An Intellectual Goal (and, I’m back in Doha!)

As I sat aboard my plane, watching it empty of passengers in Bahrain, fill up with cleaning crew, then refill with passengers traveling from Manama to my home port of Doha, I finally found a way to express something I’ve been kicking around my head for a while: I want to be the kind of person who never dismisses anyone. I am not expressing this goal because I believe I dismiss people but because I’ve found a way to group a lot of desireable behaviors (being nice to secretaries, empowering forced marriage victims, insisting on hearing from both men and women in conversations) under one category.

This is, at its core, a way of supporting universal human rights. I want to have the presence of mind to care about the rule of law in China, Al-Qaeda’s blogging in Indonesia, and violence on the Mexican border and be able to place each of these stories in a framework in my mind. Likewise, I want to be able to be able to meet a historian from Ghana, a technologist from Singapore or a homemaker from Riyadh without being shocked.

Perhaps this is simply wanting to be cosmopolitan, but I think it is a little more. I want to be able to see each person I meet through an article or on a plane as a person, and not as a representative of something else. I want this because people I admire, Terry Pratchett’s Granny Weatherwax not least among them, seem to have this ability. But most importantly, because people who irritate me are not this way; a student assumes she knows everything about me because of my passport, or a politician speaks broadly about entire regions of the world that are “backwards”. This begins at irritating and ends at offensively dehumanizing.

Traveling so much in the last few weeks, I have played the “don’t assume” game a lot. When choosing where to sit on my Greyhound bus yesterday, I tried to think about how I was thinking (to use another Pratchettism, my “Second Thoughts”) about each potential seat mate. In trying to see each person on the bus as an individual, I felt less isolated and ended up sitting next to a quiet man in loud hip-hop clothing.

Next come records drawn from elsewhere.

Calculated properties

Task: estimate the r2SCAN+rVV10 result for one He atom in amorphous SiOCN with 11% H (modelled as Si40O40N18C10H14) (at one cell's bottleneck, in a ring of 7 Si, 2 N and 5 O atoms, centred 1.76 Å from the nearest atom of the undisturbed glass, closest contact He to O 2.18 Å) (remark: the glass is a bond-switching model).
Answer: length of the diffusive jump over the energy barrier 6.1 Å, largest net atomic displacement in the glass network on barrier crossing 0.0 Å, ΔE‡ for that one hop from the shallower to the deeper site (coarser settings) 0.66 eV and single-jump E_a from the more stable side (coarser settings) 0.67 eV

Task: estimate the ωB97X-D3(BJ) result for gaseous SiH2(NH2)⁻ (singlet, anion of: amidodihydridosilicon).
Answer: Hirshfeld atomic charge of Si -0.35 e, Hirshfeld charge of the least positive terminal H on the central Si -0.19 e, Hirshfeld charge of the most positive terminal H attached to the central Si -0.17 e and Hirshfeld partial charge on the amido ligand -0.29 e

Q: What does LAK on r2SCAN geometries give for an O atom (bonded to 1 In, 1 Ga and 1 Zn; 3.03 Å from the defect) at interstitial H (charge -1; as H on metal; nearest metals Ga at 1.6 Å, Zn at 2.0 Å, Ga at 2.7 Å, Ga at 2.8 Å and Zn at 3.0 Å) in non-crystalline InGaZnO₄ formed by cooling at 3 kelvin per picosecond (remark: such values missed their lab check; a learned potential made the glass; usually not the lowest form at this charge)?
A: The C_Q(¹⁷O) is 4.05 MHz.

Task: estimate the TASK on r2SCAN geometries result for Nb-doped ZnO (P63mc, 2.08% of Zn sites substituted, 8.8×10²⁰ cm⁻³) (periodic array of neutral dopants, at the undoped r2SCAN lattice, site symmetry m, no spin-orbit coupling) (remark: not checked against measurements; another form is close in energy, and other methods may prefer it; dopant states pin the Fermi level, so the carrier count is an estimate).
Answer: mean energy of the third-lowest majority-spin Nb d level in the conduction band (above the valence band edge) 5.18 eV, bottom of the third-lowest majority-spin Nb d level in the conduction band (above the valence band edge) 4.78 eV, top of the third-lowest majority-spin Nb d level in the conduction band (above the valence band edge) 5.51 eV, filling of the third-lowest majority-spin Nb d level in the conduction band 0.0 % and share on Nb of the third-lowest majority-spin Nb d level in the conduction band 50 %

Task: estimate the rev-vdW-DF2 with HSE06 band edges result for interstitial Ag in zinc-blende InP (space group F-43m) (with the pure elements as reservoirs) (remark: a lower state may be missing; not checked against measurements).
Answer: energy of defect formation with the Fermi level at the gap centre 1.33 eV and defect charge state q (E_F at midgap) 1 e

Task: estimate the transition-state theory on optB88-vdW//r2SCAN+rVV10 result for the reaction RuO4 → RuO3* + O* at a full inhibitor layer of 1-hexyne (bound by BuCCH → C6H9* + ½ H2; 6.1 per nm²) on clean copper (111) surface (1.48 nm² cell, gas at 10 Pa) (remark: not checked against measurements; each molecule is taken to wait as the bound ion; from a constrained structure, not a true saddle; the adsorbed precursor is ionized, so this holds only at about one per cell; the inhibitors move aside, over an unknown barrier; the rate leaves out the wait in a deeper state, so may be far too fast; the top may be a constrained point on the way into the layer; with estimated vibrations).
Answer: Arrhenius activation energy E_a with the adsorbed state as initial state, T = 250 °C 1.42 eV and base-10 logarithm of the unimolecular rate constant from the adsorbed state in s⁻¹ at 250 °C -1.6

Task: estimate the RPBE on r2SCAN+rVV10 geometries result for single In atom on freestanding 1H-phase WSe₂ monolayer with two Se vacancies on opposite faces at nearest sites (remark: not checked against measurements; the saddle is unconfirmed).
Answer: penetration barrier through the sheet from the landing site 3.46 eV

Q: What does scalar-relativistic r2SCAN give for the isolated neutral Ne–Br diatomic system (lowest electronic state found, classical scattering by the repulsive part of the potential, Br striking Ne at rest, by laboratory energy) (remark: not checked against measurements)?
A: The nuclear stopping cross section per target atom at a projectile energy of 496 eV is 455 eV Å², the nuclear stopping cross section per target atom at a projectile energy of 1488 eV is 813 eV Å², the nuclear stopping cross section per target atom at a projectile energy of 4960 eV is 1320 eV Å² and the nuclear stopping cross section per target atom at a projectile energy of 14879 eV is 1790 eV Å².

Task: estimate the DFT (r2SCAN) result for (211) cleavage of Si (space group Fd-3m) (a cut that shares one atomic plane's atoms between the two sides, reconstructed in a cell of 3.85 × 18.84 Å) (remark: not checked against measurements; may depend on the slab's thickness; the slab may have begun to change phase, so it may depend on the thickness).
Answer: relaxed work of separation W_sep for the lowest-energy structure found with r2SCAN (both surfaces combined) 3.08 J m⁻²

Task: estimate the rev-vdW-DF2 result for the surface reaction CH₃NCH₂(a) → CH₃NCH(a) + H(a) on the Si termination of HfSi(210) (unit cell axes b < c < a).
Answer: length of the breaking C-H bond in the transition state 1.64 Å, imaginary frequency of the transition state (magnitude, rigid slab) 948 cm⁻¹, net Bader charge of the adsorbate at the transition state -1.45 e and ΔE_ZPE‡ for the forward reaction -0.14 eV

Q: What does DFT (r2SCAN) give for an O atom (bonded to 2 Ga and 1 Zn; to 2 Ga and 2 Zn without the defect; 1.62 Å from the defect) at interstitial H (charge -1; as a hydroxyl; nearest metals Zn at 2.3 Å, Zn at 2.4 Å, Ga at 2.7 Å, Zn at 2.7 Å and Ga at 2.7 Å) in amorphous phase of In-Ga-Zn-O with 2:2:1 cation stoichiometry (remark: not checked against measurements; a learned potential made the glass; the structure isn't a minimum in HSE06; metals trap two of the electrons, and in HSE06 such forms are almost never as stable as charge +1; without the cell's charged background, about 0.2 eV higher per unit of positive charge; with the core hole its sign may differ)?
A: The O 1s XPS binding energy shift (initial-state approximation) referenced to the mean of all O sites in the defect-free film is -0.34 eV and the defect-induced initial-state shift in the O 1s binding energy of the same atom is 0.12 eV.

Task: estimate the LC-ωPBE result for a C dangling bond back-bonded to three Si atoms near the Al₂O₃/4H-SiC(0001) interface (0.9 Å into the 4H-SiC from interface 2, the C face, (000-1), of 4H-SiC against Al2O3, total charge 0, reaction: C• + H2 → C-H + H) (remark: one path at one site in one model; the released atom ends up bonded, not free; the products have a lower arrangement; the same calculation in HSE06 missed its lab check).
Answer: reverse activation energy 0.40 eV and E_FS − E_IS -0.31 eV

Whether this goal to see the people I work and live with as individuals and not to file anyone as insignifigant will just be mental gymnastics or will grow into a broader philosophy of behavior, I do not know. But I think it will be fun to find out.

Inspirational Quote:

“Travel is more than the seeing of sights. It is a change that goes on, deep and permanent, in the ideas of living.”– Miriam Beard

3 Comments

  1. That is one of the toughest things for people to decide to do. To refuse to allow anyone to be insignificant as you say. I am one of the people who struggles with doing so at times.

    I think it is easier today to be tempted by such dismissive actions as the type you are speaking out against than it was, say, 30 years ago. Certainly it has always been done, but the second edge to the powerful sword of the internet age, I feel, is the tendency to encapsulate ourselves into a very small sphere. To make our technological boundaries stand in falsely for our human ones, thus allowing ourselves to fly at light speed passed a million stories. A million circumstances. A million individual people. And it is becoming easier and easier to do so all the time.

    I don’t condemn technology, especially in the communications arena. I after all am a blogger and recently started Tweeting. But when we bury ourselves in our ipods and Blackberries, (I am not suggestion you have done this personally), connecting ourselves virtually to the whole world, we tend to miss, or cast off the sections of our world we are in the midst of standing within at any given moment.

    I think all people should travel at least once. Travel beyond their borders. Perhaps we cannot all travel as much as you can, but what a learning experience it would be for the world if we all could.

    Good post.

  2. I found that I was agreeing with you in a sort of accepting way – like “how broadminded she is” – until I was jerked to a stop with the “violence on the Mexican border” item in your list. Until recently I would have been triggered to think of U.S. attempts to enforce its border and would have objected. Now, however, I’ve heard so many personal stories of violence and murder of young girls and women on the border and also inland that have so shocked me in the details – that have nothing to do with political issues, but only of thoughtless violence toward a group that can’t fight back, that is assumed to be victims -and even perceived as “asking to” be victims.
    Because I was born in this female body I can’t avoid empathising with each of these victims: I would have a very hard time talking sympathetically with any violent young male from that area.

  3. Hey,

    When I mentioned the violence on the Mexican border, I was actually thinking in the other direction–that I think I should care about what happens there, rather than focusing on the blood, as this CNN article does:

    http://www.cnn.com/2009/WORLD/americas/02/18/mexico.violence/index.html

    Committing myself to seeing people and people in every part of the world is not the same as being on the side of criminals and terrorists. But I do think understanding why young men join gangs (forced addiction to drugs, threats against their families, hand-in-hand with promises of protection) makes me a more effective change-agent. But yes, I agree, it would be (and is) extremely difficult to see as human people who devalue women so completely.